Sunlight used to host these on S3, but doesn't do that anymore.
It is a pretty decent use case for torrents, though I don't know if any of the organizers here have (or are familiar with) torrent management software, or want to take on the maintenance.
No, I don't remember anymore...not even the order of magnitude. If it was hugely expensive I'd probably remember, but we also didn't promote them very well -- they are just linked to on the wiki.
And actually, they still are:
https://github.com/unitedstates/congress/wiki
And the Sunlight downloads...still work. They're just not updated anymore. And are delivered over plain HTTP (gross).

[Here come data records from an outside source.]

Calculations on the etch step *PtBr + *Br → PtBr2(g) (the Pt is an adatom, and takes Br from the terrace) on Pt(111) bearing 3.7 terrace Br per nm² (1.07 nm² cell) with rev-vdW-DF2//r2SCAN+rVV10 (remark: not checked against measurements; its electronic state is in doubt; other bonds change too) yield a surface reaction energy before product desorption of -0.46 eV.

DFT results

Nb2Ge (space group P-62m) was studied in DFT-r2SCAN (remark: the magnetic order is undecided), where its maximum on-site magnetic moment equals 0.06 Bohr magnetons, its magnetization equals 0.02 T, its unsigned degree of spin polarisation at EF equals 3 % and its lowest energy among non-FM spin configurations, referenced to FM equals 0.0 meV per magnetic atom.
Y3Cu3O8 (space group P21) was studied in r²SCAN+U, where its maximum on-site magnetic moment equals 0.62 Bohr magnetons, its magnetization equals 0.00 T and its lowest energy among non-FM spin configurations, referenced to FM equals -47 meV per magnetic atom.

Simulation summary

| formula | symmetry | case | method | result |
|---|---|---|---|---|
| cubic Ta3W5 | Im-3m, cubic | - | HSE | minimum optical phonon frequency ω_min at the Γ point (imaginary modes negative) 148.7 cm-1 |
| chalcopyrite MgSiP2 | I-42d | at 1 GPa | r²SCAN | minimum optical phonon frequency ω_min at the Γ point (imaginary modes negative) 131.0 cm-1; isotropic average of the lattice thermal conductivity tensor at 300 K 26.63 W/(m·K); phonon thermal conductivity perpendicular to the c-axis at 300 K 26.80 W/(m·K); c-axis lattice thermal conductivity at 300 K 26.29 W/(m·K); isotropic average of the lattice thermal conductivity tensor at 300 K in the absence of isotopic disorder 27.28 W/(m·K) |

compound; space group; case; functional; remark; result; observed
zinc-blende ZnS; F-43m; Na on Zn's site next to a vacancy of Zn; HSE; Na_Zn–v_Zn can rearrange into a lower defect; "binding energy (positive if they attract) (Fermi level at mid-gap) -0.58 eV; binding energy (positive if they attract) (Fermi level at the conduction band's bottom) -0.92 eV"; -
triclinic C12H8CdN8S2; P-1, #2; neutral H monovacancy (VH), Wyckoff position 2i (0.43, 0.51, 0.23), H-rich limit; r2SCAN+rVV10; -; "unrelaxed formation energy 2.80 eV; change of net moment 1 μB"; -
Pb3GeO5; P21; Ge vacancy, in the growth that favours it most; r2SCAN with HSE06 band edges; -; "formation energy with Fermi level at valence band top (charge +4) 2.50 eV; formation energy with Fermi level at valence band top (charge +3) 2.05 eV; formation energy with Fermi level at valence band top (charge +2) 2.81 eV; formation energy with Fermi level at valence band top (charge +1) 3.75 eV; formation energy with Fermi level at valence band top (charge -1) 5.19 eV; formation energy with Fermi level at valence band top (charge -2) 6.54 eV"; -
trigonal CdMgTe2; P3m1, #156; antisite Te on the Cd sublattice (TeCd), at the allowed chemical potentials that minimize its formation energy; r2SCAN+rVV10 with HSE06 band edges; -; "formation energy with Fermi level at valence band top (charge +2) 0.80 eV; formation energy with Fermi level at valence band top (charge +1) 1.05 eV; formation energy with Fermi level at valence band top (charge 0) 1.69 eV; formation energy with Fermi level at valence band top (charge -1) 3.27 eV; formation energy with Fermi level at valence band top (charge -2) 4.85 eV"; -
orthorhombic Ba5Sb4; Cmce, #64; O-for-Sb substitution (OSb), Wyckoff 8d, x = 0.2, y = 0, z = 0; r2SCAN+rVV10 with HSE06 band edges; -; "unpaired electrons (charge +1) 0.00; unpaired electrons (charge 0) 1; unpaired electrons (charge -1) 0.00"; -
m-zirconium dioxide; -; C-for-O substitution paired with F in an interstitial position (C_O–F_i); r²SCAN; "C_O–F_i(+2) can rearrange into a lower defect; C_O–F_i(0) can rearrange into a lower defect; the host may rearrange around C_O–F_i(0); C_O–F_i can rearrange into a lower defect"; transition level above valence band (+2/0) 2.19 eV; -
cubic STO; Pm-3m, #221; (100) surface, outermost layer SrO, subsurface TiO2, from the bulk band edges; r²SCAN; -; ionization energy 3.67 eV; SrTiO3 (cubic perovskite, Pm-3m): ionisation energy 7.5 eV ((001) face, photoelectron spectroscopy)
hexagonal Ni12Hf2P7; P-6, #174; neutral Hf monovacancy (VHf), Wyckoff 1d, x = 1/3, y = 2/3, z = 0.5, hafnium-rich growth; r²SCAN; -; "unrelaxed formation energy 2.73 eV; change of net moment 0.0 μB"; -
| Formula | Space group | Case | Functional | Remark | Theoretical VBM–CBM gap [eV] |
|---|---|---|---|---|---|
| TeSe2 | C2 | -3% uniaxial strain along [010] | HSE06+D3 | doubtful: the cell may not be fully relaxed | 1.52 |
| discandium carbide | R-3m, No. 166 | - | HISS | doubtful | 0.28 |
| InAlPAs | R3m | - | N12 | - | 1.46 |
| ordered Nb2Te0.5Se0.5 | Imma, No. 74 | - | rVV10 | - | 0.00 |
DFT results

r2SCAN gives InPOS3 (P1) (remark: doubtful: two programs disagree under PBEsol) a reciprocal of the direction-averaged inverse hole effective mass of 1.392 m0.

I don't recall the S3 costs associated with these but I'd be shocked if they were significant. Speaking as a former crazed Bittorrent evangelist, I kind of doubt you'll wind up with enough use to keep a healthy swarm going. Still, if you want to go this route, S3 offers torrent capability. In practice that will probably wind up with AWS as the single seed and no real difference in costs (it actually might be a bit higher since I think you wind up paying for more API ops for individual chunks, even as the bandwidth costs are the same -- still, we're probably talking about pocket change).
What might make more sense is just configuring a requester-pays bucket. This will introduce some hassle for devs who aren't in the AWS ecosystem but is a pretty clean solution and protects against unexpected bills coming from devs who pull this data on an hourly cron. Unfortunately requester-pays buckets do not support Bittorrent.